§ **Try it**:
The output should be exactly the lines from the one containing "1.14 | -0.05 |" through the last line of the records, and only those.

(Stored data)
r2SCAN predicts that GdAgCuI5 in P-1 has a density of 5.37 g/cc, a decomposition energy (negative if stable) of 24 meV/atom and a cohesive energy (E_coh) of 3.05 eV/atom.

Calculated properties

B2SO6 (Cc), (010) surface by r²SCAN+rVV10 => ionization energy 8.64 eV
(10-10) Cu3Ta7O19 surface (P6_3/m, hexagonal) by DFT (r2SCAN) => ionization energy 6.26 eV
SmAlO3 (Pnma), (112) surface by DFT (r2SCAN) (remark: 4f levels left out) => ionization energy 6.68 eV
(010) LiPaO3 surface (Cmcm, orthorhombic) by DFT (r2SCAN) => ionization energy 5.00 eV
(010) BiTaO4 surface (P-1, triclinic) by DFT (r2SCAN) => ionization energy 5.79 eV
(021) Y3AuO6 surface (Cmmm, orthorhombic) by DFT (PBEsol) => ionization energy 5.36 eV
MgAl2SiN4 (I-42m), (102) surface by DFT (r2SCAN) => ionization energy 5.17 eV
(10-10) langasite-type Sr3Ga2Ge4O14 surface by DFT (r2SCAN) => ionization energy 5.67 eV
(010) Zn3Se2S surface (Imm2, orthorhombic) by r²SCAN+rVV10 => ionization energy 6.05 eV
(0001) InSiS surface (R-3m, rhombohedral) by r²SCAN+rVV10 => ionization energy 6.23 eV
MgSnP2 (I-42d), (110) surface by r²SCAN+rVV10 => ionization energy 5.69 eV
(001) SrSO4 surface (I4_1/a, tetragonal) by DFT (r2SCAN) => ionization energy 7.06 eV
KScSe2 (R-3m), (10-14) surface by DFT (r2SCAN) => ionization energy 4.80 eV
(0001) CaPTe3 surface (R-3, rhombohedral) by r²SCAN+rVV10 => ionization energy 6.05 eV
(001) LuHfTaN4 surface (Pnma, orthorhombic) by DFT (r2SCAN) => ionization energy 5.21 eV
PbHgS2 (R-3m), (10-14) surface by r²SCAN+rVV10 => ionization energy 4.70 eV
(001) ordered Ba0.5Ca0.5H2 surface (P4/nmm, tetragonal) by DFT (r2SCAN) => ionization energy 3.36 eV
YOCl (Pmmn), (001) surface by DFT (r2SCAN) => ionization energy 8.61 eV
(10-14) SrCa(CO3)2 surface (R-3, rhombohedral) by DFT (r2SCAN) => ionization energy 5.93 eV
(01-1) Fe2Cr3O12 surface (P-1, triclinic) by r²SCAN+U+rVV10 => ionization energy 7.95 eV
BaZrTeO6 (P312), (0001) surface by DFT (r2SCAN) => ionization energy 4.78 eV
(0001) Sc2Te3 surface (R-3m, rhombohedral) by r²SCAN+rVV10 => ionization energy 5.64 eV
(001) Ba5SrMg2Si4O16 surface (P2/c, monoclinic) by DFT (r2SCAN) => ionization energy 5.44 eV
Sc3AsS3 (I4132), (100) surface by DFT (r2SCAN) => ionization energy 5.08 eV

DFT results

scheelite-type strontium molybdate (at 12 GPa) was studied in GLLB-SC, where its effective mass of electrons equals 3.51 mₑ. Within MS-PBEl, NiV2S6 (C2/m) (remark: doubtful: it includes the strain energy of another functional's geometry) is found to have a ΔEf of -0.55 eV/atom. SrTiV2O8 (P-3m1) was studied in PBEsol, where its average volume per atom equals 14.5 Å^3/atom. Within LDA, ordered Al0.5In0.5S (R3m) is found to have a c44 of 32.95 GPa, a Poisson's ratio (Voigt–Reuss–Hill average) of 0.251, a polycrystalline P-wave velocity of 5.131 km s⁻¹, a transverse elastic wave velocity in the polycrystal of 2.959 km s⁻¹ and a Debye temperature derived from elastic moduli of 364.2 K. Hg4S2SeTe (P-4m2) was studied in r2SCAN, where its K0 equals 51 GPa. Ti3FeRh2 (P4/mmm) was studied in PBEsol, where its power reflection coefficient at 589 nm equals 54.40 %, its imaginary refractive index (589 nm) equals 3.211 and its 193 nm refractive index equals 0.827. Within HSE06, Au2Lu (P6/mmm) is found to have a mean density of states in a window of roughly ±0.2 eV centred on EF of 0.513 states/eV per atom and a mean Fermi speed of 6.873 10⁵ m/s. Ag2AlTe4Zn (Ama2) was studied in HSE06, where its theoretical band-gap energy equals 0.00 eV. Within MACE-MPA-0 (machine-learned potential), Co5NiPd4 (P-6m2) is found to have a c44 of 52.55 GPa, a Poisson's ratio (Voigt–Reuss–Hill average) of 0.333, a polycrystalline P-wave velocity of 5.169 km s⁻¹, a transverse elastic wave velocity in the polycrystal of 2.585 km s⁻¹ and a Debye temperature derived from elastic moduli of 368.0 K. CuF4Pb (C2/m) was studied in LAK, where its net magnetization equals 0.17 μB/atom. Experimentally, Rb2O (Fm-3m) at ambient pressure has a volume of 25.52 Å³/atom (diffraction). antifluorite rubidium monoxide (at 1.5 GPa) was studied in HSE06, where its average volume per atom equals 24.6 Å^3/atom. Mg2O7Ta2 (C2/m) was studied in HSE06, where its average volume per atom equals 13.6 Å^3/atom.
{"compound": "strontium manganese oxide (Sr4MnO5)", "space_group": "P2_1/m, no. 11", "method": "r²SCAN+U", "formation enthalpy [eV atom⁻¹]": -2.77}
{"compound": "europium aluminum tantalum oxide (Eu2AlTaO6)", "space_group": "Fm-3m, no. 225", "method": "r2SCAN meta-GGA", "formation enthalpy [eV atom⁻¹]": -3.33}
{"compound": "rubidium bismuth sulfide (RbBiS2)", "space_group": "P6_3/mmc, no. 194", "method": "r2SCAN meta-GGA", "formation enthalpy [eV atom⁻¹]": -0.88}
{"compound": "Cs3As5O9", "space_group": "P31m", "method": "r²SCAN+rVV10", "formation enthalpy [eV atom⁻¹]": -1.57}
{"compound": "magnesium ruthenium hydride (Mg2RuH4)", "space_group": "Cmcm, no. 63", "method": "r²SCANh", "formation enthalpy [eV atom⁻¹]": -0.45}
{"compound": "SnV2O5", "space_group": "Pmmn", "method": "r²SCAN+rVV10", "formation enthalpy [eV atom⁻¹]": -2.33}
{"compound": "β-NaFeO2-type cadmium germanium nitride", "method": "r²SCANh", "formation enthalpy [eV atom⁻¹]": -0.11}
{"compound": "manganese iron boride (Mn2FeB2)", "space_group": "P4/mbm, no. 127", "method": "r2SCAN meta-GGA", "formation enthalpy [eV atom⁻¹]": -0.34}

r²SCAN gives Zr3Al3C5 [P63/mmc] a position of the reflectivity dip of 570 nm and a reflectance at the dip minimum of 25 %.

Simulation summary

| Formula | System | Theory | Remark | Result |
|---|---|---|---|---|
| gaseous InBr3(py)⁺ | doublet, cation of: tribromo(pyridine)indium | ωB97X-D3(BJ) | - | energy of zero-point vibrations 2.571 eV |
| an extra C atom in amorphous Ta2N | mean over cells | r²SCAN | not checked against measurements; an unconverged hop may be higher; a learned potential made the glass | zero-point correction to the activation energy of diffusion -0.02 eV |
| thermal ALD of RhAl on Al/Rh-terminated RhAl(110) from Rh(acac)(CO)2, then AlH3(N(CH3)3) | doses: 10 Pa for 2 s then 100 Pa for 10 s, with 5 s purges, acac: acetylacetonate | a mean-field microkinetic model on optB88-vdW//rev-vdW-DF2 (worse than guessing on published processes) | this model missed its lab check; the model has no sink for the precursor's carbon, so any that stays limits growth; saturation is unsure, as dense layers rebuild the surface; the cycles deposit an excess of the co-reactant's metal, off the film's composition, with solid Al2O3 favoured; the co-reactant alone keeps depositing its own metal | net number of Al atoms deposited per unit area per cycle at 100 °C 120 atoms/nm²; net number of Rh atoms deposited per unit area per cycle at 100 °C 1.3 atoms/nm²; net number of Al atoms deposited per unit area per cycle at 400 °C 1.1e+07 atoms/nm²; net number of Rh atoms deposited per unit area per cycle at 400 °C 0.73 atoms/nm² |
| Ca-Hf co-doped h-BN-like Al₀.₆₇Sc₀.₃₃N (2.08% Ca, 2.08% Hf of cation sites), constrained to be planar | cell and ions relaxed to zero stress, single Al₃₀Sc₁₆HfCaN₄₈ SQS cell | r2SCAN+rVV10 | - | average AIM (Bader) charge of Al 2.51 e; average AIM (Bader) charge of Sc 1.88 e; average AIM (Bader) charge of Ca 1.38 e; average AIM (Bader) charge of Hf 2.36 e; average AIM (Bader) charge of N -2.27 e |
| regular Si-N bond near the interface of Si3N4 on the polar faces of GaN | 1.1 Å into the amorphous Si3N4 from interface 2, the N face, (000-1), of GaN against Si3N4, total charge 0, reaction: Si-N + H2O → Si-OH + H-N | HISS | one path at one site in one model; the bonds that change differ from those named; an end point may not be fully relaxed; may include a change elsewhere in the stack; a higher saddle may be missing; more than one step, with one saddle converged; not checked against measurements | forward barrier height 1.61 eV |
| gaseous CFI3 | name: fluorotriiodomethane | ωB97X-D3(BJ) | - | energy of zero-point vibrations 0.235 eV; lowest harmonic frequency 104 cm-1; largest harmonic wavenumber 1075 cm-1 |
| interstitial N at the coincidence interface of Al-terminated θ-CuAl2(001) with O-terminated α-quartz SiO2(0001) | one solute atom per 1.08 nm², matched at 3:5 surface cells, rotated by 15°, SiO2 strained by 3.5% and -0.4% | RPBE | not checked against measurements; an idealized interface, with no sites tried inside the SiO2; the partner has distorted | ΔE_seg for the preferred segregation site, vs an interstitial site in bulk CuAl₂ (<0 = bound) -0.51 eV |
| GaV₂C MAX phase | - | RPBE | not checked against measurements | electron-phonon coupling constant λ 0.284; λtr (∥ a) 0.319; transport EPC constant λtr (c axis) 0.298; logarithmically averaged phonon energy ħω_log 29.9 meV |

Calculated properties

Task: estimate the MS2 result for Cu2TiF6 in P-31m.
Answer: formation enthalpy -2.2 eV per atom

Q: What does GGA-PBEsol give for ordered Mg0.75Hg0.25Te in P-43m (under 2 GPa pressure)?
A: The mean atomic volume is 32 Å^3/atom.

When KMg2Cd2As3 (space group R-3m) is calculated with r2SCAN+rVV10, the formation energy is -0.58 eV/atom.
When RbSbTeO₆ (space group P312) is calculated with r2SCAN, the bulk modulus is 57 GPa.
When MoNd₂Te₄O₁₄ (space group P1̄) is calculated with r2SCAN (remark: 4f levels left out), the energy above hull is 5 meV/atom, the density is 5.49 g/cm³ and the formation energy with spin-orbit coupling is -1.986 eV/atom.
As measured, Mn2CaSb2 (P-3m1) has a bulk modulus of 42 GPa (single crystal, single-crystal XRD in a diamond anvil cell below 5.4 GPa). We ran r2SCAN+rVV10 on Mn₂CaSb₂ (space group P3̄m1) and found that its gap slope with pressure is -45.0 meV/GPa, its theoretical gap slope with log volume is 2.17 eV, its theoretical least direct gap slope with log volume is 1.98 eV, its log moment slope with log volume is 0.23 and its hydrostatic bulk modulus is 48.3 GPa.
We ran r2SCAN + spin-orbit coupling on ThPbLi₂S₄ (space group P2/m) and found that its valence spin splitting is 0.00 meV, its valence spin splitting coefficient α is 0.00 eV Å, its conduction spin splitting is 0.00 meV and its conduction spin splitting coefficient α is 0.00 eV Å.
We ran r2SCAN on NaLi3Pa4O12 (space group Im-3) and found that its formation energy is -3.31 eV/atom.
We ran r2SCAN on Re₂LaSi₂ (space group Imma) and found that its resistivity times mean free path along worst axis is 104 ×10⁻¹⁶ Ω m².
We ran r2SCAN+rVV10 on AgSr₂As (space group Amm2) and found that its field gradient Vzz (Ag) is 14.9 ×10²¹ V/m², its field gradient's asymmetry (Ag) is 0.24, its field gradient Vzz (As) is -8.82 ×10²¹ V/m², its field gradient's asymmetry (As) is 0.07, its quadrupole coupling size (As) is 66.3 MHz and its highest NQR line (As) is 33.2 MHz.
We ran r2SCAN on BaSrAg (space group C2/m) and found that its mean Bader basin volume (Ba) is 40.3 Å³, its mean Bader basin volume (Sr) is 40.7 Å³ and its mean Bader basin volume (Ag) is 48.9 Å³.
We ran r2SCAN on Pt₅HfSb (space group P4/mmm) and found that its resistivity times mean free path along worst axis is 22.1 ×10⁻¹⁶ Ω m².
We ran HSE06 on Mo₂AgAcO₈ (space group P3̄m1) and found that its theoretical least direct gap is 4.84 eV, its theoretical band gap with spin-orbit coupling is 4.75 eV and its theoretical least direct gap with spin-orbit coupling is 4.75 eV.
We ran r2SCAN on RuRhAl2 (space group P4/mmm) and found that its electrons per atom (filled shells, Ru 4d) is 7.7, its band centre from the Fermi level (filled shells, Ru 4d) is -2.13 eV, its electrons per atom (filled shells, Rh 4d) is 8.5, its band centre from the Fermi level (filled shells, Rh 4d) is -2.86 eV, its electrons per atom (filled shells, Al 3p) is 2.0 and its band centre from the Fermi level (filled shells, Al 3p) is -3.94 eV.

compound	symmetry	system	theory	remark	result
InAl₅Co₈Mn₂	P2/m	-	HISS	-	D(E) averaged from about 0.4 eV below to about 0.4 eV above EF 0.248 states/eV per atom; spin polarization P close to the Fermi level -2.70 %; largest single-site spin moment (m_max) 3.879 Bohr magnetons
LiSnAs	R-3m	(10-11) surface, 3.6 Å film	DFT-r2SCAN	doubtful: it includes the strain energy of another functional's geometry	surface formation energy 0.45 J/m²
V2Pt9Zn	P4/mmm	-	DFT-r2SCAN	-	lattice constant a 3.887 Å; cell length c 11.71 Å
CsPS₃	Immm	neutral V_S (4-fold site), 40 atoms per supercell	TASK	-	calculated widest band gap in the vicinity of the Fermi level 2.850 eV; calculated energy gap between occupied and unoccupied states 2.850 eV
BeBaPH	P3m1	-	HISS	-	calculated minimum direct band gap 3.085 eV
wolframite indium orthotantalate	P2/c	Si_O (next to 1 In and 2 Ta), 1 of 16 replaced	DFT-HSE06	-	substitutional energy 7.83 eV
Sn₇GeSi₆	R3m	In_Sn (site 6 of 7), 1 of 21 replaced	r2SCAN+SOC	-	D(E) averaged from about 0.4 eV below to about 0.4 eV above EF 0.116 states/eV per atom
Sc3HfCu2	P4mm	(110) surface, 4.5 Å film	DFT-PBEsol	-	surface formation energy 1.37 J/m²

| formula | case | method | charge on the Zr atom from Hirshfeld population analysis (HPA) [e] | Hirshfeld charge on each isopropoxo ligand [e] |
|---|---|---|---|---|
| gaseous Zr(OiPr)3⁺ | singlet, cation of: triisopropoxozirconium | ωB97X-D3(BJ) | 1.14 | -0.05 |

1. Pd5Ag2Sn [I4/mmm]: DFT-r2SCAN D_calc 11.23 g cm⁻³, E_hull (compound itself excluded from the hull) -9 meV per atom, crystal binding energy relative to isolated atoms 3.98 eV/atom, N(E_F) 0.16 per eV per atom
2. Ga2SiSe [I-42d]: DFT-r2SCAN D_calc 4.42 g cm⁻³, E_hull (compound itself excluded from the hull) 37 meV per atom, crystal binding energy relative to isolated atoms 3.53 eV/atom
3. Bi2FeZr6 [P-62m]: DFT-PBEsol D_calc 8.81 g cm⁻³, E_hull (compound itself excluded from the hull) -48 meV per atom, N(E_F) 1.00 per eV per atom
4. In3Zn2Nd2 [Cmcm]: DFT-r2SCAN D_calc 7.42 g cm⁻³, E_hull (compound itself excluded from the hull) 36 meV per atom, N(E_F) 0.29 per eV per atom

§ **Response**:
| gaseous Zr(OiPr)3⁺ | singlet, cation of: triisopropoxozirconium | ωB97X-D3(BJ) | 1.14 | -0.05 |

1. Pd5Ag2Sn [I4/mmm]: DFT-r2SCAN D_calc 11.23 g cm⁻³, E_hull (compound itself excluded from the hull) -9 meV per atom, crystal binding energy relative to isolated atoms 3.98 eV/atom, N(E_F) 0.16 per eV per atom
2. Ga2SiSe [I-42d]: DFT-r2SCAN D_calc 4.42 g cm⁻³, E_hull (compound itself excluded from the hull) 37 meV per atom, crystal binding energy relative to isolated atoms 3.53 eV/atom
3. Bi2FeZr6 [P-62m]: DFT-PBEsol D_calc 8.81 g cm⁻³, E_hull (compound itself excluded from the hull) -48 meV per atom, N(E_F) 1.00 per eV per atom
4. In3Zn2Nd2 [Cmcm]: DFT-r2SCAN D_calc 7.42 g cm⁻³, E_hull (compound itself excluded from the hull) 36 meV per atom, N(E_F) 0.29 per eV per atom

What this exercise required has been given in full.